The first dance of the evening is a warm up - and I like it to be walked and that means I have to pick my music very carefully. If it is too swingy and energetic nobody walks - they all dance. Not good when still cold.

Thirteen Fourteen –
This took up the balance of the hour. 
It went well. It was danced and no blood on the floor after. I was pleased.
No special teaching points other than teach it carefully and do not assume that the dancer's remember.

**********

10 October 2013 - NY Branch

warm up:
Mrs. Stewart's Jig  (32 J 3)  Bk 35/1

No Talk Through:
Thirteen Fourteen  (64S+64R 4C square) Drewry

Next No Talk Through (teaching):
Starlight  (32 R 3)  Ed Abdill (Bk

Other(s):
The Fountain Strathspey  (32 S 3 set) Robert Gregg

*********

Thirteen Fourteen –
Yikes!! I needed to tun my back and not look!
Several dancers got in who hadn't been here the previous week for the teaching - with
predictable results.

Chris Ronald chose to do it again next week during the second hour. It is on the JC Ball Sunday brunch and it needs exposure.

Starlight –
I like this one more and more as I keep doing it. Definite keeper. Do not have a good recording so the fall back music is Mara Shea and Dave Wiesler's arrangement for Sleepwalking. Oh yes!

The Fountain Strathspey –
I have both of the late Robert Gregg's dance books. (He danced in New Haven and in my class) But this dance hadn't caught my attention.  We held a memorial dance/workshop in his honor on October 5th and it got my attention then. The parallel cast in Set and Link for 3 show up here in a different context.
He has 1C dancing up and casting into 2nd place while 2C dances up and casts into 3rd place while 3C dances up and cast into top place - all couples casting independently (in parallel).
Lovely! A Keeper! Short Listed!

**********

24 October 2013 – NY Branch

Warm up:
New River Reel  (32 R 3) Fuell & Lindsay

No Talk Through:
Starlight  (32 R 3)  Abdill (Bk 44/1)

Next No Talk Through (Teaching):
The Fireside Reel  (32 R 3) 18C

Other(s):
Maurice  (32 S 2) Gary Thomas (Dunsmuir Dances)

**********

New River Reel –
Nice enough, has good figures and good flow but unless the music is stupendous it isn't anything special. And *Yes* I would teach it again, maybe not a first choice, but it is a dance that dancer's will enjoy.

Starlight –
Well done. Phew.

The Fireside Reel - 
Not to be confused with The Peat Fire Flame by John Drewry though they share the same name tune.
The dance instructions are adequate though not perfect. There is, unfortunately, an area open to interpretation.

I was taught this dance way back in the stone age thus:
1M cast off behind 2M, turn 2L RH 2L ending in top place end of bar 4 (1M end in 2L's place)
1L beginning on bar 5 cast off behind 1M (in 2Ls place) and turn 2M LH 2M end at top, 1L in 2M's place.

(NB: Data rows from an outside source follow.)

DFT results

- ordered InAl₀.₅Ga₀.₅S₃ [#8]: DFT (PBE) ρ_calc 3.973 g/cm3, average distance from each atom to its closest neighbor 2.410 angstrom, cell parameter a 16.02 angstrom, lattice parameter b 3.789 angstrom, cell length c 7.271 angstrom, β (conventional cell) 100.8 °
- NbRu [Cmmm]: DFT (PBEsol) ρ_calc 10.45 g/cm3, average distance from each atom to its closest neighbor 2.640 angstrom, cell parameter a 3.256 angstrom, lattice parameter b 4.555 angstrom, cell length c 4.157 angstrom, shortest distance between ruthenium and a neighbouring atom 2.640 angstrom
- ordered PdGe₀.₅Si₀.₅ [#31]: DFT (PBE) (remark: doubtful: it includes the strain energy of another functional's geometry) formation energy -0.5 eV per atom
- Cd₃Be₂S₅ [#160]: PET-OMat-S (machine-learned potential) arithmetic mean of the Voigt and Reuss shear moduli 22.47 GPa, Young's modulus (Voigt–Reuss–Hill average) 59.99 GPa, stiffness matrix element C11 80.95 GPa, stiffness matrix element C12 43.37 GPa, stiffness matrix element C13 41.87 GPa, stiffness matrix element C33 143.5 GPa
- SnSi5Ge6 [Pmm2], +0.75% uniaxial strain along [010]: DFT (PBEsol) strain energy 0.521 meV atom⁻¹, uniaxial stress (+ tensile, − compressive) 0.995 GPa
- MnTe₂ [#205], ε_biax = -1.5% in the (110) plane: MACE-MPA-0 (machine-learned potential) strain energy 2.266 meV atom⁻¹, mean in-plane stress σ_∥ (positive = tensile) -0.995 GPa
- In2AlPAs2 [Cm], at 4 GPa: DFT (PBEsol) orientationally averaged effective hole mass (harmonic average) 0.132 m0
- ordered Mo₀.₇₅W₀.₂₅Se₂ [#44], ε_biax = +2.4% in the (010) plane: PET-OMat-S+D3(BJ) (machine-learned potential) strain energy 14.54 meV atom⁻¹, mean in-plane stress σ_∥ (positive = tensile) 4.758 GPa
- ZnSnN₂ [#187]: PBE+D3(BJ) ρ_calc 5.914 g/cm3, average distance from each atom to its closest neighbor 1.994 angstrom, cell parameter a 3.454 angstrom, cell length c 5.764 angstrom, mean distance d_avg of the 3 nearest atoms from the Sn site 1.994 angstrom
- Mg₂ZrSnO₆ [#225]: MACE-MPA-0 (machine-learned potential) mean atomic volume 14 Å³ per atom
- CuPt-ordered In2PAs [R3m], +1% uniaxial strain along [0001], other dimensions held: DFT (LDA) lowest optical-branch frequency at the BZ center (negative for an imaginary mode) 48.06 1/cm
- ordered Si₀.₅Ge₀.₅ [#164], -4.5% [0001] uniaxial strain: DFT (LDA) lowest optical-branch frequency at the BZ center (negative for an imaginary mode) 58.16 1/cm
- AlB₂N₃ [#42]: r2SCAN+rVV10 cell parameter a 6.350 angstrom, lattice parameter b 8.124 angstrom, cell length c 4.668 angstrom, ρ_calc 2.499 g/cm3, average distance from each atom to its closest neighbor 1.512 angstrom
- ordered Ga₀.₅Al₀.₅As₀.₅Sb₀.₅ [#156], +2.4% [11̄00] uniaxial strain: DFT (LDA) strain energy 3.913 meV atom⁻¹, uniaxial stress (+ tensile, − compressive) 2.130 GPa
- cubic perovskite BaZrO₃, at 1.5 GPa: GW (G0W0@PBE) calculated E_g (direct) 4.787 eV [experiment: BaZrO3 (cubic perovskite, Pm-3m) at ambient pressure: smallest direct gap = 4.89 eV (UV-visible transmittance)]
- LaScAl2O6 [I-42m]: DFT (PBE) orientationally averaged effective hole mass (harmonic average) 1.022 m0
- Si9C [Imm2], +2.25% shear strain between [001] and [010]: GFN1-xTB (tight binding) (remark: doubtful: so small a gap may close between the k-points) calculated band gap E_g 0.1 eV
- Mo₅RuAl₂ [#115], ε_biax = -0.8% in the (110) plane: DFT (PBEsol) strain energy 2.671 meV atom⁻¹, mean in-plane stress σ_∥ (positive = tensile) -3.595 GPa
- Zn2TeSe [P-6m2]: SevenNet-l3i5 (machine-learned potential) formation energy -0.4 eV per atom
- Sr₂AgAuAs₂ [#187]: DFT (PBE) mean atomic volume 26 Å³ per atom
- alpha-Na₂MoO₄, +0.5% [001] uniaxial strain: DFT (PBEsol) calculated E_g (direct) 4.460 eV [experiment: unstrained Na2MoO4 (Fd-3m): optical gap = 4.57 eV (absorption edge from [F(R)hv]^2 plot, UV-Vis diffuse reflectance)]
- Pb₂FeNbO₆ [#123]: LAK (remark: not the ground state) DOS near E_F (about ±0.2 eV) 0.050 states/eV per atom, spin polarization near the Fermi level -32.25 %, maximum spin magnetic moment on a single atom 4.187 μB [experiment: PbFe0.5Nb0.5O3 (alloy, rhombohedral perovskite, R3): ordered moment = 2.55 μB (polycrystal, for Fe, 4.2 K, neutron diffraction)]
- B2 AlRu [#221]: DFT (PBE) (remark: without LO-TO splitting) top zone-centre optical mode 309 1/cm
- 14H-SiC, at 2.5 GPa: CHGNet 0.3.0 (machine-learned potential) mean atomic volume 10 Å³ per atom [experiment: SiC (P3m1) at ambient pressure: volume = 10.35 Å³/atom (diffraction)]
- ordered CuIn₀.₅Ga₀.₅O₂ [#44]: DFT (PBEsol) electron effective mass 0.46 m0
- Fe2CoPd [P4/mmm]: AM05 total magnetic moment per atom 1.9 Bohr magnetons per atom
- NbW [#65], uniaxial ε_[010] = +1.5%, ε_⊥ = 0: optB88-vdW (remark: without LO-TO splitting) top zone-centre optical mode 220 1/cm
- Cs₃CoBr₅ [#140], ε_biax = +2% in the (001) plane: hybrid DFT (HSE06) calculated band gap E_g 4.2 eV
- Al4Se3S [P3m1]: hybrid DFT (HSE06) calculated band gap E_g 1.8 eV
- V₂FeNiS₂ [#6]: DFT (PBE) calculated band gap E_g 0.0 eV
- LuCu5 [F-43m], +1% biaxial strain in the (001) plane: PET-OMAD-S (machine-learned potential) strain energy 1.337 meV atom⁻¹, mean in-plane stress σ_∥ (positive = tensile) 1.563 GPa
- TiGe₂O₆ [#5]: MACE-MPA-0 (machine-learned potential) mean atomic volume 16 Å³ per atom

There are some problem's here. First of all 2 people can not occupy the same space at the same time, 
Either 1L begins her cast early (when and with what foot?) or 2L has to take extra time to dance finish her turn and get into place late. This thinking breaks the rules. I did it because I was taught to do it and didn't think twice - but I was a learning dancer then. 

A few years ago a teacher informed me that this was wrong. That, in fact, 1M, 2L and 1L are each dancing for four bars, in overlapping phrases, during this 8 bar phrase.
1M dances bars 1-4; 2L dances bars 3-6; and 1L dances bars 5-8.

I took a look at the original (which I had previously thought I had read carefully and only seeing what I expected to see) and sure enough Ken was right. I had been dancing and teaching it incorrectly. 

So this night I started to teach it this way:
1M cast off behind 2M, turn 2L RH slowly.
2L starts her turn with 1M then dances up to top place on bars 5-6 while 1L is casting off behind 1M (in 2L's place) and turns 2M LH on bars 7-8.

At which point another teacher (chair of the NY teacher's committee) runs over and whispers in my ear that I have it wrong (again? still? what?)  That 1L doesn't cast behind anybody, that in her cast she dances into the set above her partner to then turn 2M LH.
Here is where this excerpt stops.